An array is one of the most common data types. It is also one of the most fundamental data structures. In this article, we would like to discuss its properties and try to answer the following question: why does the indexing of an array always start from 0?
Array and Random Access
An array is one kind of linear lists. It makes use of a contiguous block in memory to store a set of data with the same type.
A linear list means that data are stored in a linear structure (think of a line). At each node (datum), the relative position of other nodes is either in front or back.
Besides arrays, some other common linear list structures include linked list, queue, and stack.
There are also many data structures that are non-linear, e.g., tree (BT, BST), graph, and heap. In those non-linear structures, the relative connections between nodes are much more complicated.
A contiguous block in memory and a collection of data with the same type both contribute to the most crucial property of array: random accessibility. However, these two restrictions also cause problems of inefficient insertion and deletion in an array since we need to do extra work of moving data to ensure they are still living in a contiguous area.

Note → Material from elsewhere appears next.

Within r²SCAN, SnPb3Si4C5Ge3 in No. 6 is found to have a formation energy per atom of 0.61 eV per atom. Within GGA-PBE, HfZrGeTiO8 in No. 3 (remark: doubtful) is found to have an effective mass of electrons of 1.28 m_e. Within r²SCAN, the LaCuOS (100) surface in No. 129 (5.9 Å film) is found to have a mean NN distance of 2.258 Å, a z_max − z_min of the slab's atomic positions of 4.303 Å and a smallest interatomic separation of 2.205 Å. Within GGA-PBEsol, a neutral Ta vacancy (site 2 of 3) in Ta3NbO10 in Amm2 (28-atom cell) is found to have an average outward displacement of the defect's nearest neighbors of -0.145 Å and a maximum atomic displacement in the host lattice of 0.866 Å.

So how does an array randomly accesses its items by their index? The computer acquires data in memory by their address. For arrays, we have the following formula:
a[i]_address = base_address + i * data_type_size
As an example, for an integer array,
data_type_size is 4. It is easy to see that the time complexity for accessing an element in an array is O(1). Note that it is random accessing an element in an array that costs O(1), but not searching an element. Even if an array is sorted, searching an element will cost O(log n), not O(1).
Inefficient Insertion and Deletion
As we all know, the requirement of contiguous memory address results in inefficient insertions and deletions for an array, whose time complexity is O(n) for both.
Container v.s. Array
The advantage over using a raw array to use a container, e.g.,
vector in C++, is that a container typically hides the details of various array manipulations and it enables dynamic expansion of the size. However, in some cases, an array is a better choice, for example:
we already know the size of data and simple manipulations are enough to complete the task
we do not want to pay extra overhead (even little) to use a container, especially in low-level development where we must be extremely efficient to optimize the performance
Why does indexing start from 0?
One explanation for “index” is “offset”, which measures the offset distance from the starting position of the array. Let
a be the starting memory address of an array, then
a stands for the element that has an offset 0, which is exactly the first element. Similarly,
a[k] stands for the element that has an offset
k * data_type_size. To acquire the value of
a[k], we only need to calculate
a[k]_address = base_address + k * data_type_size
Now let us suppose the indexing of array starts from 1, the above formula for finding
a[k]_address = base_address + (k-1) * data_type_size
In this formula, there is an extra subtraction, which is inefficient since the array is a very primary data structure and finding its elements by indexing is one of the most fundamental operations. We should try our best to optimize the performance, and thus indexing of array always starts from 0, not 1.
There may be some historical reasons that also explains this well. When the feature is implemented in C language initially, other later languages, such as Java, adopt this practice to reduce the learning cost. In fact, in some language array indexing does not start from 0, e.g., Matlab. Additionally, some language even supports negative indexing, e.g., Python.